## WORK REQUIRED
Please repeat the lines below exactly. Begin with the line containing "Mo -1.017 0.772 0.218" and go on through the line containing "O 4.138 2.982 7.272".

## RECORDS SUPPLIED
Relaxed structures: SrPd2GeP

One point defect at a time was put into SrPd2GeP: P vacancy; Ge vacancy; P-on-Pd antisite. The perfect cell has 25 atoms. Its lattice was held, and the atoms relaxed.

A neutral P vacancy in SrPd2GeP (I4mm), 25-atom cell, relaxed in r2SCAN:
{"group": "I4", "cell": {"a": 9.678, "c": 9.987}, "sites": [["Ge", "2a", 0, 0, 0.5737], ["Ge", "8c", 0.099, 0.2978, 0.0717], ["P", "8c", 0.0909, 0.2965, 0.315], ["Pd", "4b", 0, 0.5, 0.4388], ["Pd", "8c", 0.0965, 0.8059, 0.4389], ["Pd", "8c", 0.1211, 0.7601, 0.9628], ["Sr", "2a", 0, 0, 0.1859], ["Sr", "8c", 0.0937, 0.2902, 0.71]]}

A neutral P vacancy in SrPd2GeP (I4mm), 25-atom cell, relaxed in PBEsol:
{"group": "I4", "cell": {"a": 9.589, "c": 9.918}, "sites": [["Ge", "2a", 0, 0, 0.5749], ["Ge", "8c", 0.1005, 0.299, 0.0739], ["P", "8c", 0.0936, 0.2978, 0.3188], ["Pd", "4b", 0, 0.5, 0.4406], ["Pd", "8c", 0.0985, 0.8042, 0.4391], ["Pd", "8c", 0.1143, 0.7706, 0.9579], ["Sr", "2a", 0, 0, 0.1902], ["Sr", "8c", 0.095, 0.2922, 0.7064]]}

A neutral Ge vacancy in SrPd2GeP (I4mm), 25-atom cell, relaxed in r2SCAN:
{"group": "I4", "cell": {"a": 9.678, "c": 9.987}, "sites": [["Ge", "8c", 0.0848, 0.2954, 0.4878], ["P", "2a", 0, 0, 0.2217], ["P", "8c", 0.1041, 0.2981, 0.7328], ["Pd", "4b", 0, 0.5, 0.3511], ["Pd", "8c", 0.1038, 0.8101, 0.3521], ["Pd", "8c", 0.1161, 0.7597, 0.8235], ["Sr", "2a", 0, 0, 0.621], ["Sr", "8c", 0.089, 0.2792, 0.0865]]}

A neutral Ge vacancy in SrPd2GeP (I4mm), 25-atom cell, relaxed in PBEsol:
{"group": "I4", "cell": {"a": 9.589, "c": 9.918}, "sites": [["Ge", "8c", 0.0855, 0.2962, 0.4883], ["P", "2a", 0, 0, 0.223], ["P", "8c", 0.1047, 0.2988, 0.7342], ["Pd", "4b", 0, 0.5, 0.3485], ["Pd", "8c", 0.1033, 0.8095, 0.3512], ["Pd", "8c", 0.115, 0.7617, 0.8239], ["Sr", "2a", 0, 0, 0.6195], ["Sr", "8c", 0.0893, 0.2786, 0.0866]]}

A neutral P-on-Pd antisite in SrPd2GeP (I4mm), 25-atom cell, relaxed in r2SCAN:
25
Lattice="6.4924 2.1641 -4.9935 2.1641 -6.4924 -4.9935 -2.1641 6.4924 -4.9935" pbc="T T T"
Pd 6.496 0.011 -12.583
Pd 4.312 2.061 -12.585
Sr 4.424 0.016 -10.033
Sr -0.031 0.135 -9.874
Sr 4.331 4.304 -9.933
P 6.291 -2.264 -8.938
P 2.379 2.048 -8.882
P 2.146 6.402 -8.761
P 2.175 -2.193 -8.671
Pd 1.953 4.091 -7.576
Pd 4.308 -2.134 -7.533
Pd 6.577 -0.28 -7.479
Pd 2.251 -0.065 -7.535
Pd 4.423 2.097 -7.542
P -0.031 2.638 -7.269
Ge 0.019 0.123 -6.336
Ge 4.238 4.289 -6.303
Ge 4.345 -4.304 -6.235
Ge 4.371 -0.004 -6.167
Ge -0.058 4.627 -6.033
Sr 2.107 -2.199 -5.001
Sr 2.108 2.141 -5.011
P 0.015 -0.014 -3.842
Pd 2.16 0.102 -2.6
Pd -0.041 2.131 -2.531

A neutral P-on-Pd antisite in SrPd2GeP (I4mm), 25-atom cell, relaxed in PBEsol:
25
Lattice="6.4323 2.1441 -4.9589 2.1441 -6.4323 -4.9589 -2.1441 6.4323 -4.9589" pbc="T T T"
Pd 6.442 0.028 -12.501
Pd 4.252 2.071 -12.507
Sr 4.373 0.017 -9.964
Sr 4.293 4.263 -9.877
Sr -0.031 0.129 -9.812
P 6.276 -2.228 -8.835
P 2.323 2.039 -8.777
P 6.443 2.105 -8.743
P 2.138 6.343 -8.669
P 2.169 -2.196 -8.592
Pd 4.3 -2.114 -7.483
Pd 6.52 -0.195 -7.46
Pd 2.235 -0.057 -7.492
Pd 4.366 2.071 -7.489
Pd 1.928 4.091 -7.532
P -0.036 2.566 -7.285
Ge 0.016 0.101 -6.281
Ge 4.191 4.261 -6.26
Ge 4.285 -4.271 -6.187
Ge 4.339 -0.01 -6.114
Ge -0.053 4.566 -5.983
Sr 2.093 -2.178 -4.99
Sr 2.086 2.128 -4.983
Pd 2.141 0.075 -2.59
Pd -0.048 2.075 -2.524

Relaxed structures from a DFT study of the gas-phase addition MoO2Br2 + N2H4 → MoO(NH2NH)(OH)Br2

They can include metastable forms and fragments. Learned potentials proposed many of the starting structures.

A free molecule (2 Br, 4 H, 1 Mo, 2 N and 2 O atoms, singlet), relaxed in ωB97X-D3(BJ):
11
pbc="F F F"
Mo -0.431 0.099 0.429
Br 0.051 2.579 0.32
Br -1.934 -1.658 -0.5
N 0.891 0.249 -1.013
H 1.746 0.793 -0.995
N 1.002 -1.084 -0.738
H 1.834 -1.423 -0.265
H 0.581 -1.711 -1.417
O -2.041 0.766 1.156
H -2.129 1.722 1.258
O 0.43 -0.334 1.764

The reactants' complex (2 Br, 4 H, 1 Mo, 2 N and 2 O atoms, singlet), relaxed in ωB97X-D3(BJ):
11
pbc="F F F"
Mo -1.017 0.772 0.218
Br -2.979 2.153 0.546
Br -2.21 -0.524 -1.544
O 0.187 1.863 -0.169
O -0.723 0.126 1.73
N 1.778 -0.712 0.202
H 1.57 -0.783 1.197
H 2.109 0.243 0.076
N 0.497 -0.761 -0.458
H 0.662 -0.676 -1.459
H 0.124 -1.701 -0.338

Relaxed structures: YAlO3

Films of YAlO3 with (11-20) faces were cut to different thicknesses. Each has the bulk's composition, and bare surfaces. Indices refer to the conventional cell of the ordered crystal (R-3c). The in-plane lattice was held at the bulk's, and all atoms relaxed.

The (11-20) surface of YAlO3 (R-3c), 5.3 Å film, relaxed in PBE (VASP):
20
Lattice="5.239 0.0003 0 -0.1338 7.4548 0 0 0 17.8983" pbc="T T F"
O 0.574 1.125 6.704
O 2.462 4.839 6.704
Y 1.451 6.709 7.538
Y 1.518 2.982 7.561
Al 4.37 1.115 7.808
O 4.138 2.982 7.762
Al 3.905 4.849 7.808
O 4.071 6.71 7.758
O 2.601 1.111 8.434
O 0.436 4.853 8.434
O -0.019 1.111 9.465
O 3.055 4.853 9.465
Al 1.751 1.115 10.09
O 1.518 2.982 10.137
Al 1.285 4.849 10.09
O 1.451 6.709 10.14
Y 4.138 2.982 10.338
Y 4.071 6.71 10.36
O 3.194 1.126 11.194
O 5.082 4.839 11.194

The (11-20) surface of YAlO3 (R-3c), 8.0 Å film, relaxed in PBE (VASP):
30
Lattice="5.239 0.0003 0 -0.1338 7.4548 0 0 0 20.551" pbc="T T F"
O 0.633 1.036 6.672
O 2.403 4.928 6.672
O 4.138 2.982 7.286
Y 1.518 2.982 7.405
Y 1.451 6.709 7.614
Al 4.359 1.188 7.704
Al 3.917 4.776 7.704
O 4.071 6.71 7.817
O 2.627 1.305 8.558
O 0.41 4.659 8.558
O 5.203 1.287 9.332
O 3.072 4.678 9.332
O 1.451 6.709 9.94
Y 4.071 6.71 10.177
Al 1.552 1.118 10.275
Al 1.485 4.846 10.275
Y 4.138 2.982 10.374
O 1.518 2.982 10.611
O 3.139 0.95 11.219
O 5.136 5.014 11.219
O 0.477 0.932 11.993
O 2.56 5.032 11.993
O 4.138 2.982 12.734
Al 3.984 1.049 12.847
Al 4.292 4.916 12.847
Y 1.518 2.982 12.937
Y 1.451 6.709 13.146
O 4.071 6.71 13.265
O 2.47 1.201 13.879
O 0.566 4.763 13.879

The (11-20) surface of YAlO3 (R-3c), 10.6 Å film, relaxed in PBE (VASP):
40
Lattice="5.239 0.0003 0 -0.1338 7.4548 0 0 0 23.2037" pbc="T T F"
O 0.656 1.043 6.669
O 2.381 4.921 6.669
O 4.138 2.982 7.272
Y 1.518 2.982 7.428
Y 1.451 6.709 7.606
Al 4.372 1.187 7.693
Al 3.904 4.777 7.693
O 4.071 6.71 7.789
O 2.653 1.315 8.587
O 0.383 4.65 8.587
O -0.016 1.29 9.309
O 3.053 4.674 9.309
O 1.451 6.709 9.907
Y 4.071 6.71 10.175
Al 1.582 1.107 10.265
Y 4.138 2.982 10.333
Al 1.454 4.857 10.265
O 1.518 2.982 10.593
O 3.165 0.904 11.292
O 5.11 5.06 11.292
O 0.546 0.904 11.911
O 2.491 5.06 11.911
O 4.138 2.982 12.611
Al 4.202 1.107 12.938
Y 1.518 2.982 12.871
Al 4.073 4.857 12.938
Y 1.451 6.709 13.028
O 4.071 6.71 13.297
O 2.603 1.29 13.894
O 0.433 4.674 13.894
O 0.034 1.314 14.617
O 3.003 4.65 14.617
O 1.451 6.709 15.415
Al 1.752 1.187 15.511
Al 1.284 4.777 15.511
Y 4.071 6.71 15.598
Y 4.138 2.982 15.775
O 1.518 2.982 15.932
O 3.275 1.043 16.535
O 5 4.921 16.535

## TASK RESPONSE
Mo -1.017 0.772 0.218
Br -2.979 2.153 0.546
Br -2.21 -0.524 -1.544
O 0.187 1.863 -0.169
O -0.723 0.126 1.73
N 1.778 -0.712 0.202
H 1.57 -0.783 1.197
H 2.109 0.243 0.076
N 0.497 -0.761 -0.458
H 0.662 -0.676 -1.459
H 0.124 -1.701 -0.338

Relaxed structures: YAlO3

Films of YAlO3 with (11-20) faces were cut to different thicknesses. Each has the bulk's composition, and bare surfaces. Indices refer to the conventional cell of the ordered crystal (R-3c). The in-plane lattice was held at the bulk's, and all atoms relaxed.

The (11-20) surface of YAlO3 (R-3c), 5.3 Å film, relaxed in PBE (VASP):
20
Lattice="5.239 0.0003 0 -0.1338 7.4548 0 0 0 17.8983" pbc="T T F"
O 0.574 1.125 6.704
O 2.462 4.839 6.704
Y 1.451 6.709 7.538
Y 1.518 2.982 7.561
Al 4.37 1.115 7.808
O 4.138 2.982 7.762
Al 3.905 4.849 7.808
O 4.071 6.71 7.758
O 2.601 1.111 8.434
O 0.436 4.853 8.434
O -0.019 1.111 9.465
O 3.055 4.853 9.465
Al 1.751 1.115 10.09
O 1.518 2.982 10.137
Al 1.285 4.849 10.09
O 1.451 6.709 10.14
Y 4.138 2.982 10.338
Y 4.071 6.71 10.36
O 3.194 1.126 11.194
O 5.082 4.839 11.194

The (11-20) surface of YAlO3 (R-3c), 8.0 Å film, relaxed in PBE (VASP):
30
Lattice="5.239 0.0003 0 -0.1338 7.4548 0 0 0 20.551" pbc="T T F"
O 0.633 1.036 6.672
O 2.403 4.928 6.672
O 4.138 2.982 7.286
Y 1.518 2.982 7.405
Y 1.451 6.709 7.614
Al 4.359 1.188 7.704
Al 3.917 4.776 7.704
O 4.071 6.71 7.817
O 2.627 1.305 8.558
O 0.41 4.659 8.558
O 5.203 1.287 9.332
O 3.072 4.678 9.332
O 1.451 6.709 9.94
Y 4.071 6.71 10.177
Al 1.552 1.118 10.275
Al 1.485 4.846 10.275
Y 4.138 2.982 10.374
O 1.518 2.982 10.611
O 3.139 0.95 11.219
O 5.136 5.014 11.219
O 0.477 0.932 11.993
O 2.56 5.032 11.993
O 4.138 2.982 12.734
Al 3.984 1.049 12.847
Al 4.292 4.916 12.847
Y 1.518 2.982 12.937
Y 1.451 6.709 13.146
O 4.071 6.71 13.265
O 2.47 1.201 13.879
O 0.566 4.763 13.879

The (11-20) surface of YAlO3 (R-3c), 10.6 Å film, relaxed in PBE (VASP):
40
Lattice="5.239 0.0003 0 -0.1338 7.4548 0 0 0 23.2037" pbc="T T F"
O 0.656 1.043 6.669
O 2.381 4.921 6.669
O 4.138 2.982 7.272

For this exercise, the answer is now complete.